- _PROMPT A_
According to the article on the Grand Theft Auto VI leak, in what month did Take-Two first acknowledge that the game existed?
- _PROMPT B_
List every passage that appears inside quotation marks in the article on the Grand Theft Auto VI leak, in order of appearance.

A hacker published authentic, prerelease footage from development of Grand Theft Auto VI, the most anticipated video game from Take-Two Interactive.

The cache of videos offers an extensive and unauthorized look at the making of one of the biggest games in the industry. A leak of this scale is so rare that some people cast doubt on its authenticity when it emerged during the weekend, but people familiar with the game’s development said the videos are real. The footage provides an early and unpolished view of plans for Grand Theft Auto VI, though the final version will look much more refined, said the people, who asked not to be identified because the details are private.

Take-Two issued requests for YouTube and other websites to remove the videos, citing a copyright claim, but not before they were widely disseminated. Rockstar Games, the Take-Two studio that makes Grand Theft Auto, confirmed the hack in a statement posted to Twitter on Monday. It blamed a “network intrusion” that allowed the hacker to download the content. Take-Two shares were down as much as 3.3% on Monday.

The hacker posted dozens of never-before-seen videos from Grand Theft Auto VI on an online message board over the weekend. On the forum, the person suggested they were the same hacker who infiltrated Uber in a high-profile incident last week. The claim is unverified. The hacker indicated in a follow-up message about the upcoming Grand Theft Auto game, “I am looking to negotiate a deal,” and raised the prospect of publishing more internal information about the project.

The last Grand Theft Auto came out in 2013 and became the most valuable entertainment property, built on the sustained popularity of its companion online game. The upcoming Grand Theft Auto VI has been in development in some form since 2014, Bloomberg has reported. It will feature a playable female protagonist for the first time in the series and will be primarily set in a fictional version of Miami, Bloomberg reported.

Take-Two acknowledged the game’s existence for the first time in February, a disclosure that quickly sent its stock surging 7%.


Rockstar Games employees were stunned by the leak, the people familiar with the project said. Many were grappling with the implications of the event and how management would respond to it. In the statement Monday, Rockstar expressed disappointment but said the hack would not affect development of the game or any others.

“We do not anticipate any disruption to our live game service nor any long-term effect on the development of our ongoing projects,” Rockstar said in the statement.

- _DATA SEGMENT_

16.76, 24.99], [-7.6, 12.89, 25.08], [2.41, 5.14, 24.62], [-5.33, 12.9, 24.94], [-2.3, 3.69, 7.06], [0.17, 8.14, 7.06], [-0.55, 3.84, 6.75], [1.92, 8.0, 6.75], [-0.01, 4.91, 8.37], [2.46, 6.92, 8.37], [-2.8, 4.82, 8.45], [-0.34, 1.1, 8.45], [-2.38, 3.89, 10.11], [0.09, 7.94, 10.11], [-0.5, 3.8, 10.05], [1.97, 8.03, 10.06], [-0.0, 4.88, 11.73], [2.46, 6.95, 11.73], [-2.77, 4.83, 11.73], [-0.31, 1.09, 11.73], [-2.38, 3.9, 13.4], [0.09, 7.93, 13.4], [-0.5, 3.78, 13.4], [1.97, 8.05, 13.4], [-0.0, 4.88, 15.06], [2.46, 6.95, 15.06], [-2.77, 4.83, 15.06], [-0.31, 1.09, 15.06], [-2.38, 3.9, 16.72], [0.09, 7.93, 16.72], [-0.5, 3.78, 16.72], [1.97, 8.05, 16.72], [-0.0, 4.88, 18.38], [2.46, 6.95, 18.38], [-2.77, 4.83, 18.38], [-0.31, 1.09, 18.38], [-2.38, 3.9, 20.04], [0.09, 7.93, 20.04], [-0.5, 3.78, 20.04], [1.97, 8.05, 20.04], [-0.01, 4.88, 21.73], [2.47, 6.96, 21.73], [-2.79, 4.86, 21.71], [-0.31, 1.12, 21.72], [-2.39, 4.01, 23.41], [0.15, 7.91, 23.38], [-0.49, 3.91, 23.51], [2.03, 8.13, 23.35], [0.47, 4.81, 25.12], [2.43, 7.11, 25.06], [-3.17, 4.87, 24.97], [-0.3, 1.11, 24.99], [-2.87, 4.48, 46.94], [1.48, 7.84, 46.19], [2.68, 3.56, 46.2], [3.35, 6.13, 46.95], [-0.61, 7.59, 44.63], [-0.29, 0.39, 44.64], [-1.42, 4.86, 44.53], [0.67, 2.88, 44.38], [3.18, 5.88, 42.45], [2.25, 3.39, 42.32], [1.03, 7.82, 42.32], [-3.05, 4.62, 42.21], [0.65, 3.14, 40.23], [-1.45, 4.86, 40.12], [-0.2, 0.42, 40.12], [-0.53, 7.35, 40.0], [-2.99, 4.4, 38.03], [1.02, 7.82, 37.91], [2.27, 3.38, 37.91], [3.12, 6.1, 37.8], [-0.59, 7.58, 35.82], [-0.21, 0.42, 35.71], [-1.43, 4.86, 35.71], [0.71, 2.92, 35.59], [3.17, 5.88, 33.62], [2.25, 3.39, 33.5], [1.03, 7.82, 33.5], [-3.05, 4.62, 33.39], [0.67, 3.31, 31.44], [-1.51, 4.79, 31.27], [-0.2, 0.62, 31.26], [-0.62, 7.28, 31.21], [-3.22, 4.26, 29.28], [0.9, 7.67, 29.11], [-6.91, 15.23, 29.72], [3.14, 6.23, 28.89], [-0.76, 7.16, 26.92], [-0.29, 1.44, 26.98], [-2.03, 4.33, 26.73], [1.68, 2.98, 27.26], [-5.34, 13.36, 46.94], [-5.92, 10.8, 46.19], [-4.72, 6.52, 46.2], [-4.05, 9.09, 46.95], [-8.01, 10.54, 44.63], [-2.76, 9.26, 44.64], [-3.89, 13.74, 44.53], [-1.8, 11.76, 44.38], [-4.22, 8.84, 42.45], [-5.15, 6.34, 42.32], [-6.37, 10.78, 42.32], [-5.52, 13.5, 42.21], [-1.82, 12.02, 40.23], [-3.92, 13.73, 40.12], [-2.67, 9.3, 40.12], [-7.93, 10.31, 40.0], [-5.46, 13.27, 38.03], [-6.38, 10.78, 37.91], [-5.13, 6.34, 37.91], [-4.29, 9.06, 37.8], [-7.99, 10.54, 35.82], [-2.68, 9.3, 35.71], [-3.9, 13.73, 35.71], [-1.76, 11.79, 35.59], [-4.23, 8.83, 33.62], [-5.15, 6.34, 33.5], [-6.37, 10.78, 33.5], [-5.52, 13.5, 33.39], [-1.97, 11.97, 31.69], [-3.9, 13.84, 31.3], [-2.7, 9.26, 31.28], [-7.94, 10.43, 31.1], [-4.71, 12.79, 28.97], [-6.44, 10.77, 28.91], [-5.14, 6.27, 29.58], [-4.36, 8.89, 28.97], [-7.15, 9.7, 26.56], [-2.42, 9.28, 27.22], [-5.24, 14.33, 26.63], [-2.23, 11.81, 27.73]], "largest_force_eV_per_A": 0.059}, "notes_on_the_results": {"known_limit": "Under ScAlN₂(100), the ordered cell's planes have unlike shares of its two mixed elements, where a random alloy's are alike. So the bare levels and the values there belong to that ordering and ending, and needn't be the alloy's. Our DFT code often warns that a k-mesh, which is shifted off Γ, lacks the crystal's symmetry. For 107 bulk crystals with that warning, the HSE06 gaps were within 0.1 eV of VASP's. Its effect on the slabs is untested.", "warnings": ["Alone, the slab of ScAlN₂ has states deep in its gap, as a face that isn't fully reconstructed does. Its bare levels, the dipole and the work may therefore be far from a real surface's.", "r²SCAN all but closes ZnSnSb₂'s gap, so its edges are less sure.", "The joined cell has rearranged, moving an atom of Sn in ZnSnSb₂ by 1.5 Å, and another search could end elsewhere."]}, "run_times": ["structure search with the learned potential PET-MAD and D3 (272 atoms): 785 s on 16 vCPUs (AMD EPYC).", "r²SCAN+rVV10 potentials and edges of a bulk crystal in our DFT code, 2 runs (8 atoms): 4 to 10 s each on 16 vCPUs (AMD EPYC).", "HSE06 band edges of a bulk crystal in our DFT code, 2 runs (8 atoms): 5 to 34 s each on 16 vCPUs (AMD EPYC, Intel Xeon).", "r²SCAN+rVV10 relaxation of a slab in our DFT code, 5 runs (80 to 272 atoms): 101 to 3,307 s each on 16 vCPUs (AMD EPYC, Intel Xeon).", "r²SCAN+rVV10 single point of a slab in our DFT code, 2 runs (272 atoms): 334 to 487 s each on 60 vCPUs (AMD EPYC).", "r²SCAN+rVV10 single point of a slab in our DFT code, 3 runs (80 to 192 atoms): 131 to 183 s each on 16 vCPUs (AMD EPYC, Intel Xeon).", "r²SCAN+rVV10 relaxation of a slab in our DFT code, 2 runs (272 atoms): 4,666 to 7,066 s each on 16 vCPUs (AMD EPYC)."]}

The second continuum is C-PCM, with 1.2 times the van der Waals radii (1.32 Å for H, and at least 2.4 Å for metals) and no surface tensions. The values in a vacuum are on the same structures. There most ions with two or more negative charges don't bind their last electrons, which only the basis holds in. CCSD(T) is a composite estimate of its basis limit in a vacuum, with ωB97M-V's solvation energy added: Hartree–Fock in quadruple zeta, MP2's correlation extrapolated from triple and quadruple zeta (both by PySCF), and Psi4's DLPNO-CCSD(T) less its local MP2 in triple zeta, with its normal cut-offs, but for a tight one on pairs and looser ones on triples. The bases are jun-cc-pV(n+d)Z for H, B to F and Al to Cl, cc-pwCVnZ for the d block, and aug-cc-pwCVnZ less its highest diffuse shell for the heavier p block, with core potentials from Cu on. The d block's outer cores and the heavier p block's d shells are correlated, and other cores are frozen. On 14 small reactions of ours, the local approximation was 0.014 eV (0.6% of their mean size) from canonical CCSD(T) on average, and at most 0.04 eV (3%), and bound every complex a little too weakly.", "charges_and_bond_orders": "Charges, Wiberg's bond orders (both in intrinsic atomic orbitals) and frontier levels are ωB97M-V's in SMD. Atoms are numbered by their lines in that point's own structure, and angles are in degrees.", "free_energies": "A free energy adds to each method's energy the zero-point and thermal terms of a rigid rotor and harmonic oscillator, with Grimme's free-rotor entropy for soft modes, at 1 mol/L. Each state is the lowest arrangement that was found for it, with no symmetry number or entropy of conformers, so values are for one bond. Changes of conformer and of hydrogen bonds, the moves of protons away from an intermediate's centre or within the reactants' and products' complexes, and a metal's uptake of water are all taken to be fast.", "barriers_and_rates": "The barrier is the largest rise in free energy along the path, from the separate reactants, their complex, or any intermediate that is reached before that rise's top. B3LYP-D4, with estimated thermal terms, judges which minima off the path are so reached, and in a few cases in 1,000 a near tie there changes the barrier by 10 to 40 kJ/mol. Rates are Eyring's, with no tunnelling or recrossing. The continuum is that of pure water at 25 °C at every temperature, which is a rough stand-in for a hot or concentrated bath, and its own entropy is counted in the energy. Bringing molecules together costs a gas's entropy here, so a barrier from the separate reactants probably grows too fast with temperature, by roughly 15 kJ/mol in 100 K, and these rates give no reliable activation energy."}, "known_errors": "These calculations missed their check against measurements, in every method. On 31 measured rates of molecules in water, ωB97M-V's barriers are 14 kJ/mol (18%) off on average, which is over a hundredfold in rate. It orders 50 of 53 clearly different pairs of molecules' rates rightly, but its differences are about as far off as the measured ones are large. Against 19 etch rates of Si, Ge and their compounds, each taken as one site's barrier, it's 29 kJ/mol (31%) off, and orders only 16 of 21 clear pairs rightly, so it doesn't predict selectivities. Its 22 activation energies are 30 kJ/mol (51%) too low on average. No molecule tested an oxidation, fluoride's attack on Si, or any bond of Si or Ge but Si–O, and nothing tested HfO₂, ZrO₂, a low-k film or any III–V compound but AlN. For metals, ωB97M-V's barriers are 16 kJ/mol (30%) too low on average for eight exchanges on dissolved Al and Ga. Against nine etch rates of metals' oxides they are 41 (51%) too low, and order only 9 of 14 clear pairs rightly. In our own tests, three new searches in place of the one, with a slightly earlier way of choosing the path, moved 102 barriers by 4 kJ/mol (6%) on average, 13 of them by over 10, and by at most 26. Converging and vibrating the structures again in a triple-zeta basis on every atom moved 21 smaller cases' barriers by 1.2 kJ/mol (1.4%) on average, and by at most 4. The forces leave out the grid's response. Adding it, on a finer grid, moved 34 structures' free energies by 0.3 kJ/mol on average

- _WORKED SOLUTION A_
February

- _WORKED SOLUTION B_
- "network intrusion"
- "I am looking to negotiate a deal,"
- "We do not anticipate any disruption to our live game service nor any long-term effect on the development of our ongoing projects,"